Limit using L'Hopital's rule . I just want to make sure if my answer is correct or not?

Answer 1

In order to use L'Hopital's rule, it is necessary to rewrite the limit as the quotient of two functions.
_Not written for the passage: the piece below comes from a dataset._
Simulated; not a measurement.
{"title": "A matched pair for the selective deposition of HfO₂: HfCl₄, with BuSH as the inhibitor, on NiSi(010) and on SiO₂", "precursor": "HfCl₄ [hafnium tetrachloride]", "inhibitor": "BuSH [butanethiol]", "series": ["Selective deposition: HfCl₄ [hafnium tetrachloride], after BuSH [butanethiol], on two surfaces. The first is each member in turn, and the second is amorphous SiO₂ with 4.1 OH per nm²"], "method": "Plane-wave PAW DFT, on periodic slabs. Learned potentials quenched any glass and proposed the poses and paths, and r²SCAN+rVV10 refined the lowest, so it gives the structures, bond lengths and charges. The other functionals' energies are single points on those structures, with hybrids only where the slab has a gap. A lower pose or path may exist, and only a few sorts of first reaction were searched. On a layer those were up to three sorts at what is left of the surface, and one attack on the inhibitor.", "known_errors": "Such calculations failed our test of whether they predict a measured selectivity. A kinetic rule, which we fixed beforehand, turned their energies into a call of growth on one surface, on the other, or with no selectivity. It was right for 22 of 50 published cases (44%), where always saying “no selectivity” is right for 25. Of the 25 selective cases it got 6 and had 3 backwards, and it called 9 of the other 25 selective. Where all the functionals agreed it was right for 19 of 38. On 24 further cases it got 11, as does that same guess. This tests the slabs, the energies and that rule together, and says nothing of any one energy's accuracy. The simpler comparisons of rates that are given here weren't tested themselves, and neither they nor the methods' agreement should be read as a forecast of whether or where a film grows. Each surface is one small, ideal patch, which is taken to stay as it is. A rate is that of the most reactive site that was found, however scarce, so a face with few such sites can seem as reactive as one with many. Steps, grain boundaries, dirt, later reactions, the precursor's decomposition in the gas and the growth of nuclei are left out, so a ratio of first steps' rates isn't a film's selectivity. This method's transition states missed our check against measurements: r²SCAN+rVV10 put 18 of 19, mostly of small molecules on silicon and metals, lower against the gas than experiments do, and was off by 0.38 eV on average (76% of their mean size, or 3.7 decades in a rate at 250 °C), and rev-vdW-DF2 by 0.30 eV (59%). A second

Notice that:

`\begin{gathered} 6x^(\sin (4x))=e^{\ln (6x^(\sin (ex)))^{}} \\ =e^(\sin (4x)\cdot\ln (6x)) \end{gathered}`

Since the exponential function is a continuous function, then:

`\lim _{\text{x}\rightarrow0}e^(\sin (4x)\cdot\ln (6x))=e^{\lim _(x\rightarrow0)\sin (4x)\cdot\ln (6x)}`

Find the following limit using L'Hopital's rule:

`\lim _(x\rightarrow0)\sin (4x)\cdot\ln (6x)`

Write the function as a fraction:

`\lim _(x\rightarrow0)(\ln (6x))/(((1)/(\sin (4x))))`

Use L'Hopital's rule to rewrite the limit as the limit of the quotient of the derivatives:

`\begin{gathered} \lim _(x\rightarrow0)(((1)/(x)))/((-(4\cos(4x))/(\sin^2(4x))))=\lim _(x\rightarrow0)-(\sin ^2(4x))/(4x\cdot\cos (4x)) \\ =\lim _(x\rightarrow0)\sin (4x)\cdot(\sin(4x))/(4x)\cdot(-1)/(\cos (4x)) \\ =\lim _(x\rightarrow0)\sin (4x)\cdot\lim _(x\rightarrow0)(\sin(4x))/(4x)\cdot\lim _(x\rightarrow0)(-1)/(\cos (4x)) \\ =0\cdot1\cdot-1 \\ =0 \end{gathered}`

Therefore:

`\lim _(x\rightarrow0)6x^(\sin (4x))=e^0=1`